Re: [PATCH V8 04/10] arm64: exception: handle Synchronous External Abort

From: Baicar, Tyler
Date: Fri Feb 03 2017 - 15:24:51 EST


Hello James,


On 2/3/2017 8:59 AM, James Morse wrote:
On 01/02/17 17:16, Tyler Baicar wrote:
SEA exceptions are often caused by an uncorrected hardware
error, and are handled when data abort and instruction abort
exception classes have specific values for their Fault Status
Code.
When SEA occurs, before killing the process, report the error
in the kernel logs.
Update fault_info[] with specific SEA faults so that the
new SEA handler is used.
diff --git a/arch/arm64/mm/fault.c b/arch/arm64/mm/fault.c
index 156169c..9ae7e65 100644
--- a/arch/arm64/mm/fault.c
+++ b/arch/arm64/mm/fault.c
@@ -487,6 +487,31 @@ static int do_bad(unsigned long addr, unsigned int esr, struct pt_regs *regs)
return 1;
}
+#define SEA_FnV_MASK 0x00000400
There are a glut of ESR_ELx_ macros in arch/arm64/include/asm/esr.h, could this
be fitted in there in a similar format?


--- a/arch/arm64/include/asm/esr.h
+++ b/arch/arm64/include/asm/esr.h
@@ -83,6 +83,7 @@
#define ESR_ELx_WNR (UL(1) << 6)

/* Shared ISS field definitions for Data/Instruction aborts */
+#define ESR_ELx_FnV (UL(1) << 10)
#define ESR_ELx_EA (UL(1) << 9)
#define ESR_ELx_S1PTW (UL(1) << 7)
I'll make this change in the next version.
+
+/*
+ * This abort handler deals with Synchronous External Abort.
+ * It calls notifiers, and then returns "fault".
+ */
+static int do_sea(unsigned long addr, unsigned int esr, struct pt_regs *regs)
+{
+ struct siginfo info;
+
+ pr_err("Synchronous External Abort: %s (0x%08x) at 0x%016lx\n",
+ fault_name(esr), esr, addr);
+
+ info.si_signo = SIGBUS;
+ info.si_errno = 0;
+ info.si_code = 0;
+ if (esr & SEA_FnV_MASK)
+ info.si_addr = 0;
+ else
+ info.si_addr = (void __user *)addr;
+ arm64_notify_die("", regs, &info, esr);
+
+ return 0;
+}
+
static const struct fault_info {
int (*fn)(unsigned long addr, unsigned int esr, struct pt_regs *regs);
int sig;
@@ -509,22 +534,22 @@ static int do_bad(unsigned long addr, unsigned int esr, struct pt_regs *regs)
{ do_page_fault, SIGSEGV, SEGV_ACCERR, "level 1 permission fault" },
{ do_page_fault, SIGSEGV, SEGV_ACCERR, "level 2 permission fault" },
{ do_page_fault, SIGSEGV, SEGV_ACCERR, "level 3 permission fault" },
- { do_bad, SIGBUS, 0, "synchronous external abort" },
+ { do_sea, SIGBUS, 0, "synchronous external abort" },
This will print:
Synchronous External Abort: synchronous external abort
It looks odd, but I can't think of anything better to put there.
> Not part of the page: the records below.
Task: estimate the r²SCAN+rVV10 result for ordered Ba2Cd0.5Zn0.5P2 [P21].
Answer: crystal density 4.81 g/cm³, energy relative to competing phases 25 meV/atom and cohesive energy per atom 3.69 eV per atom

Task: estimate the r2SCAN result for F6MgSn2 [P21/c].
Answer: crystal density 3.64 g/cm³ and cohesive energy per atom 4.35 eV per atom

Q: What does r²SCAN+U give for SrNiTeO6 [P312]?
A: The crystal density is 5.17 g/cm³ and the energy relative to competing phases is 2 meV/atom.

Task: estimate the r2SCAN result for CuP2Y [P4/nmm].
Answer: crystal density 5.28 g/cm³, energy relative to competing phases 20 meV/atom, cohesive energy per atom 4.68 eV per atom and total density of states (TDOS) at EF 0.22 per eV per atom

Q: What does r²SCAN+rVV10 give for BaHgS2 [Pmc21]?
A: The crystal density is 5.91 g/cm³, the energy relative to competing phases is 19 meV/atom and the cohesive energy per atom is 3.66 eV per atom.
Experimentally, it has a density of 5.92 g/cm³ (measured density).

Task: estimate the r2SCAN result for CsHMnO [Ima2].
Answer: crystal density 4.50 g/cm³, energy relative to competing phases 18 meV/atom and cohesive energy per atom 3.34 eV per atom

Task: estimate the r²SCAN+rVV10 result for rock-salt TlCl [Fm-3m].
Answer: crystal density 6.18 g/cm³, energy relative to competing phases 38 meV/atom and cohesive energy per atom 3.01 eV per atom
In experiments on it, the density is 6.37 g/cm³ (NaCl structure). In experiments on TlCl (Pm-3m), the cohesive energy is 2.6 eV per atom.

Q: What does r²SCAN+U give for Ca2Ni3Mn2O12 [C2/m]?
A: The crystal density is 4.29 g/cm³ and the energy relative to competing phases is 41 meV/atom.

Q: What does PBE give for Gd3O8Rb3Sr2 [R-3m]?
A: The crystal density is 6.02 g/cm³, the energy relative to competing phases is 28 meV/atom and the cohesive energy per atom is 5.22 eV per atom.

Task: estimate the r²SCAN+U+rVV10 result for CoMnO4Zn2 [Pc].
Answer: crystal density 5.30 g/cm³ and energy relative to competing phases 26 meV/atom

Q: What does r²SCAN+U give for Co2F12Na5 [P-1]?
A: The crystal density is 3.24 g/cm³ and the energy relative to competing phases is 5 meV/atom.

Q: What does PBEsol give for NaO6VW [Cm]?
A: The crystal density is 5.05 g/cm³.

Task: estimate the r2SCAN result for Cu2GeMn2Te4 [Fmm2].
Answer: crystal density 5.52 g/cm³, energy relative to competing phases 131 meV/atom and cohesive energy per atom 3.21 eV per atom

Q: What does r²SCAN+rVV10 give for OTeTi [P4/nmm]?
A: The crystal density is 5.97 g/cm³, the cohesive energy per atom is 5.42 eV per atom and the total density of states (TDOS) at EF is 0.418 per eV per atom.

Q: What does r²SCAN+rVV10 give for ITe2W [Pmmn]?
A: The crystal density is 7.91 g/cm³, the energy relative to competing phases is 74 meV/atom, the cohesive energy per atom is 3.78 eV per atom and the total density of states (TDOS) at EF is 0.36 per eV per atom.

Task: estimate the PBE result for C2CaN2Pt [Imma].
Answer: crystal density 4.71 g/cm³, energy relative to competing phases 206 meV/atom and cohesive energy per atom 6.00 eV per atom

{ do_bad, SIGBUS, 0, "unknown 17" },
{ do_bad, SIGBUS, 0, "unknown 18" },
{ do_bad, SIGBUS, 0, "unknown 19" },
- { do_bad, SIGBUS, 0, "synchronous external abort (translation table walk)" },
- { do_bad, SIGBUS, 0, "synchronous external abort (translation table walk)" },
- { do_bad, SIGBUS, 0, "synchronous external abort (translation table walk)" },
- { do_bad, SIGBUS, 0, "synchronous external abort (translation table walk)" },
- { do_bad, SIGBUS, 0, "synchronous parity error" },
+ { do_sea, SIGBUS, 0, "level 0 (translation table walk)" },
+ { do_sea, SIGBUS, 0, "level 1 (translation table walk)" },
+ { do_sea, SIGBUS, 0, "level 2 (translation table walk)" },
+ { do_sea, SIGBUS, 0, "level 3 (translation table walk)" },
+ { do_sea, SIGBUS, 0, "synchronous parity or ECC error" },
{ do_bad, SIGBUS, 0, "unknown 25" },
{ do_bad, SIGBUS, 0, "unknown 26" },
{ do_bad, SIGBUS, 0, "unknown 27" },
- { do_bad, SIGBUS, 0, "synchronous parity error (translation table walk)" },
- { do_bad, SIGBUS, 0, "synchronous parity error (translation table walk)" },
- { do_bad, SIGBUS, 0, "synchronous parity error (translation table walk)" },
- { do_bad, SIGBUS, 0, "synchronous parity error (translation table walk)" },
+ { do_sea, SIGBUS, 0, "level 0 synchronous parity error (translation table walk)" },
+ { do_sea, SIGBUS, 0, "level 1 synchronous parity error (translation table walk)" },
+ { do_sea, SIGBUS, 0, "level 2 synchronous parity error (translation table walk)" },
+ { do_sea, SIGBUS, 0, "level 3 synchronous parity error (translation table walk)" },
{ do_bad, SIGBUS, 0, "unknown 32" },
{ do_alignment_fault, SIGBUS, BUS_ADRALN, "alignment fault" },
{ do_bad, SIGBUS, 0, "unknown 34" },


With the ESR_ELx_FnV change above,
Reviewed-by: James Morse <james.morse@xxxxxxx>

Great, thanks!

Tyler

--
Qualcomm Datacenter Technologies, Inc. as an affiliate of Qualcomm Technologies, Inc.
Qualcomm Technologies, Inc. is a member of the Code Aurora Forum,
a Linux Foundation Collaborative Project.